EU Commission President Ursula von der Leyen wants to expand cooperation between the European Union and countries in Latin America. Therefore, she is visiting the region this week. On Tuesday, during her stop in Buenos Aires, she signed a Memorandum of Understanding with the President of Argentina, Alberto Ángel Fernández, to create sustainable raw material value chains. This is intended to secure the supply of critical minerals needed, among other things, for the expansion of renewable energy to meet EU climate targets, according to a European Commission press release.

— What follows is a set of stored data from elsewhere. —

Relaxed structures from a DFT study of HfCl4 adsorbed on α-cristobalite SiO2(101) with 2.4 OSiMe3 and 2.4 OH per nm²

They can include metastable forms and reference structures, such as a clean host or a free molecule. Learned potentials proposed many of the starting structures, and made any amorphous part.

A slab (C12Cl4H48HfO64Si36), relaxed in r2SCAN+rVV10 with the first 40 atoms held:
165
Lattice="12.8567 0 0 -2.0524 12.6918 0 0 0 33" pbc="T T F"
H 7.08 2.814 5
H 3.353 5.987 5
H -0.375 9.16 5
H 8.755 12.333 5
H 1.73 0.184 5.474
H 10.859 3.357 5.474
H 7.132 6.53 5.474
H 3.405 9.703 5.474
O 5.86 1.102 6.332
O 2.133 4.275 6.332
O 11.262 7.448 6.332
O 7.535 10.621 6.332
Si 6.589 2.542 6.355
Si 2.862 5.715 6.355
Si -0.866 8.888 6.355
Si 8.264 12.061 6.355
Si 2.254 0.294 6.843
O 9.267 0.518 6.773
Si 11.383 3.467 6.843
O 5.539 3.691 6.773
Si 7.656 6.64 6.843
O 1.812 6.864 6.773
Si 3.929 9.813 6.843
O 10.941 10.037 6.773
O 0 2.816 6.898
O 9.129 5.989 6.898
O 5.402 9.162 6.898
O 1.675 12.335 6.898
Si 5.232 0.017 7.345
O 2.383 1.84 7.29
Si 1.505 3.19 7.345
O 11.512 5.013 7.29
Si 10.634 6.363 7.345
O 7.785 8.186 7.29
Si 6.907 9.536 7.345
O 4.058 11.358 7.29
O 7.806 2.577 7.414
O 4.078 5.75 7.414
O 0.351 8.923 7.414
O 9.48 12.096 7.414
Si 9.102 1.721 7.834
Si 5.376 4.888 7.849
Si 1.649 8.068 7.832
Si 10.782 11.239 7.844
O 10.409 2.67 7.865
O 6.677 5.85 7.867
O 2.958 9.015 7.867
O -0.773 12.193 7.863
O 5.275 0.643 8.833
O 1.543 3.814 8.842
O 10.658 6.976 8.846
O 6.908 10.155 8.857
O 8.877 1.101 9.299
O 5.19 4.291 9.338
O 1.442 7.443 9.3
O 10.617 10.62 9.321
O 0.576 1.821 10.22
O 9.625 5.008 10.21
Si 4.924 0.176 10.342
Si 1.172 3.318 10.336
Si 10.274 6.482 10.34
O 5.952 8.21 10.29
O 2.271 11.368 10.26
Si 6.593 9.702 10.377
O 11.159 0.558 10.52
O 3.677 6.886 10.629
Si 9.664 1.122 10.705
O 7.387 3.715 10.72
Si 2.159 7.449 10.737
O 0.007 10.12 10.679
Si 5.877 4.27 10.802
Si -1.517 10.643 10.767
O 3.823 1.165 10.97
O 0.047 4.279 10.991
O 9.179 7.467 11.007
O 5.499 10.634 11.133
O 6.266 0.228 11.236
Si 12.599 0.844 11.207
Si 5.149 7.165 11.2
O 9.727 2.624 11.298
O 2.459 3.372 11.296
Si 8.89 4.007 11.253
O 11.578 6.506 11.287
O 2.277 8.95 11.329
O 7.924 9.727 11.281
Si 1.492 10.37 11.265
O 5.947 5.795 11.391
O -1.528 12.138 11.379
O 8.87 0.16 11.717
O 1.311 6.508 11.713
O 10.525 9.638 11.723
O 5.014 3.361 11.799
Si 3.659 2.476 11.908
Si -0.044 5.639 11.869
Si 9.137 8.83 11.877
Si 5.415 12.074 11.9
O 12.436 1.483 12.686
O 5.027 7.866 12.729
H 4.638 8.759 12.704
O 1.486 11.035 12.737
H 12.131 2.393 12.76
O 8.931 4.592 12.754
H 8.283 5.237 13.059
H 7.367 2.259 13.214
O 3.374 2.065 13.416
O -0.248 5.278 13.418
O 8.908 8.513 13.437
H -0.985 8.331 13.531
H 1.714 10.48 13.489
O 5.19 11.89 13.48
H 9.261 11.629 13.626
H 5.76 1.943 13.86
Cl 3.272 5.425 13.916
H 0.721 8.048 13.91
C 6.818 1.957 14.109
H 10.736 10.812 14.144
H 9.84 0.827 14.267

Both sides would benefit from the cooperation, von der Leyen said at the signing ceremony, speaking of Argentina’s potential to become a “powerhouse” for green energy. The country has significant lithium deposits, a key raw material for e-mobility along with rare earths. The cooperation is part of the EU’s Global Gateway Strategy, which includes expanding relations with Latin America and the Caribbean.
Rapprochement with Brazil and Chile, negotiations with Mexico planned
Argentina was now the EU Commission President’s second stop on her Latin America visit. Already at her kick-off meeting with President Luiz Inácio Lula da Silva in Brazil, von der Leyen announced that two billion euros would be invested in the production of green hydrogen in Brazil as part of the Global Gateway. During her meeting yesterday with Chilean President Gabriel Boric in Santiago de Chile, she announced her intention to also promote the production of green hydrogen in Chile, as well as to seek raw material partnerships with the country, including on lithium.
She also reiterated during her visits that she wants to finalize the planned agreement between the EU and the Latin American economic alliance Mercosur (short for ‘Mercado Común del Sur’, meaning “Common Market of the South”) this year. As Handelsblatt reported, however, there is being criticized; a possible agreement is controversial on both sides. Todays and last stop on the EU Commission President’s Latin America tour is in Mexico.
The European Union has already taken some steps in the past toward new agreements with other regions, such as the Indo-Pacific, to diversify its supply of raw materials. The aim is to achieve greater independence from individual critical mineral partners such as China, which dominates the rare earths market, in times of political uncertainty that also have an impact on supply chains.